Our brands hold leading positions in 14 major U.S. food categories and we market
more than 100 consumer brands, of which more than 30 generate annual U.S. retail
sales in excess of $100 million each.

     Our primary product and service categories, our main brands, and the
contribution of each category to total pro forma fiscal 2001 sales (including
our proportionate share of our joint venture sales) are outlined below:

- Big G Cereals accounted for $2.6 billion in pro forma sales (approximately 19%
  of total pro forma sales) and includes such well-known brands as CHEERIOS,
  WHEATIES and TOTAL.

- The Meals Division accounted for $2.3 billion in pro forma sales
  (approximately 17% of total pro forma sales) and includes BETTY CROCKER dry
  packaged dinner mixes, specialty potatoes and instant mashed potatoes, LLOYD's
  refrigerated entrees, OLD EL PASO Mexican foods, PROGRESSO soups, and GREEN
  GIANT canned and frozen vegetables and meal starters.

- Pillsbury U.S. accounted for $1.7 billion in pro forma sales (approximately
  13% of total pro forma sales) and includes a variety of PILLSBURY refrigerated
  dough products for cookies, breads and rolls; PILLSBURY frozen waffles and
  breakfast pastries; and TOTINO'S frozen pizza and snacks.

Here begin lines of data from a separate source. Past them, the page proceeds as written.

Relaxed structures from a DFT study of an adlayer of atomic Si on Si/Ti-terminated Ti5Si3(0001)

They can include metastable forms and reference structures, such as a clean host or a free molecule. Learned potentials proposed many of the starting structures, and made any amorphous part.

A slab (Si45Ti54, net moment 1.1 μB), relaxed in rev-vdW-DF2 with the first 48 atoms held:
99
Lattice="12.894 0 0 -6.447 11.1665 0 0 0 25" pbc="T T F"
Si 6.447 0.807 6
Si 2.525 1.458 6
Si 10.369 1.458 6
Ti 0 1.858 6
Ti 4.838 2.793 6
Ti 8.056 2.793 6
Si 0 4.529 6
Si 3.922 5.18 6
Si 8.972 5.18 6
Ti 6.447 5.58 6
Ti -1.609 6.515 6
Ti 1.609 6.515 6
Si 6.447 8.251 6
Si -2.525 8.902 6
Si 2.525 8.902 6
Ti 0 9.303 6
Ti -4.838 10.237 6
Ti 4.838 10.237 6
Ti 4.298 0 7.276
Ti 8.596 0 7.276
Ti -2.149 3.722 7.276
Ti 2.149 3.722 7.276
Ti -4.298 7.444 7.276
Ti 4.298 7.444 7.276
Ti 1.609 0.929 8.552
Ti 11.285 0.929 8.552
Ti 6.447 1.864 8.552
Si 3.922 2.264 8.552
Si 8.972 2.264 8.552
Si 0 2.915 8.552
Ti 4.838 4.651 8.552
Ti 8.056 4.651 8.552
Ti 0 5.586 8.552
Si -2.525 5.987 8.552
Si 2.525 5.987 8.552
Si 6.447 6.637 8.552
Ti -1.609 8.373 8.552
Ti 1.609 8.373 8.552
Ti 6.447 9.308 8.552
Si -3.922 9.709 8.552
Si 3.922 9.709 8.552
Si 0 10.36 8.552
Ti 4.298 0 9.829
Ti 8.596 0 9.829
Ti -2.149 3.722 9.829
Ti 2.149 3.722 9.829
Ti -4.298 7.444 9.829
Ti 4.298 7.444 9.829
Ti 6.457 5.532 11.033
Ti -1.579 6.5 11.041
Ti 0.012 9.284 11.046
Si 6.451 0.77 11.108
Si 10.35 1.455 11.071
Ti -0.005 1.842 11.077
Ti 4.842 2.792 11.052
Ti 8.023 2.816 11.063
Si 0.015 4.483 11.071
Si 3.905 5.202 11.135
Si 8.984 5.196 11.064
Ti 1.574 6.55 11.114
Si 6.454 8.204 11.104
Si -2.518 8.89 11.118
Si 2.552 8.948 11.088
Ti -4.818 10.221 11.108
Ti 4.898 10.258 11.11
Si 2.55 1.482 11.195
Ti 10.682 3.673 12.389
Ti 2.18 3.815 12.541
Ti -4.244 7.431 12.538
Ti 4.209 7.535 12.528
Ti -2.125 11.126 12.512
Ti 8.658 0.056 12.552
Ti 0.052 5.532 13.432
Si 6.341 6.631 13.411
Ti 1.409 0.757 13.538
Ti 6.327 1.827 13.503
Ti 8.067 4.774 13.523
Si -2.434 5.904 13.474
Ti -1.323 8.255 13.46
Ti 1.718 8.524 13.55
Ti 6.529 9.25 13.499
Ti 11.187 1.159 13.61
Si 3.804 2.195 13.581
Si 0.084 2.939 13.58
Ti 4.948 4.53 13.576
Si 0.035 10.397 13.611
Si 8.811 2.35 13.661
Si -3.801 9.672 13.674
Si 2.523 6.036 13.783
Si 4.046 9.827 13.756
Si -1.723 3.78 14.948
Si -2.989 7.512 15.212
Si 0.743 7.185 15.329
Si 7.595 7.492 15.33
Si 5.737 10.935 15.323
Si 6.986 3.295 15.357
Si 6.297 5.506 15.628
Si -1.207 5.985 15.799
Si -5.18 9.875 15.857

A slab (Si45Ti54, net moment 1.1 μB), relaxed in rev-vdW-DF2 with the first 48 atoms held:
99
Lattice="12.894 0 0 -6.447 11.1665 0 0 0 25" pbc="T T F"
Si 6.447 0.807 6
Si 2.525 1.458 6
Si 10.369 1.458 6
Ti 0 1.858 6
Ti 4.838 2.793 6
Ti 8.056 2.793 6
Si 0 4.529 6
Si 3.922 5.18 6
Si 8.972 5.18 6
Ti 6.447 5.58 6
Ti -1.609 6.515 6
Ti 1.609 6.515 6
Si 6.447 8.251 6
Si -2.525 8.902 6
Si 2.525 8.902 6
Ti 0 9.303 6
Ti -4.838 10.237 6
Ti 4.838 10.237 6
Ti 4.298 0 7.276
Ti 8.596 0 7.276
Ti -2.149 3.722 7.276
Ti 2.149 3.722 7.276
Ti -4.298 7.444 7.276
Ti 4.298 7.444 7.276
Ti 1.609 0.929 8.552
Ti 11.285 0.929 8.552
Ti 6.447 1.864 8.552
Si 3.922 2.264 8.552
Si 8.972 2.264 8.552
Si 0 2.915 8.552
Ti 4.838 4.651 8.552
Ti 8.056 4.651 8.552
Ti 0 5.586 8.552
Si -2.525 5.987 8.552
Si 2.525 5.987 8.552
Si 6.447 6.637 8.552
Ti -1.609 8.373 8.552
Ti 1.609 8.373 8.552
Ti 6.447 9.308 8.552
Si -3.922 9.709 8.552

- Bakeries and Foodservice accounted for $1.7 billion in pro forma sales
  (approximately 13% of total pro forma sales) and includes mixes and unbaked,
  par-baked and fully baked dough products marketed to bakeries, together with
  branded products and custom products that are offered to commercial and
  non-commercial foodservice sectors like school cafeterias, restaurants and
  convenience stores.

- Baking Products accounted for $1.0 billion in pro forma sales (approximately
  7% of total pro forma sales) and includes lines of dessert, muffin and cookie
  mixes under the BETTY CROCKER trademark; baking mix under the BISQUICK
  trademark; and flour under the GOLD MEDAL trademark.

- Our Snacks Division had pro forma sales of $1.0 billion (approximately 7% of
  total pro forma sales) and includes POP SECRET microwave popcorn; BUGLES, CHEX
  and GARDETTO's snack mixes; and lines of grain snacks and fruit snacks.

- Yoplait-Colombo/Health Ventures accounted for $800 million in pro forma sales
  (approximately 6% of total pro forma sales) and includes YOPLAIT and COLOMBO
  yogurt; Small Planet Foods, a marketer of organic food products, and 8th
  Continent, a soy product joint venture with DuPont.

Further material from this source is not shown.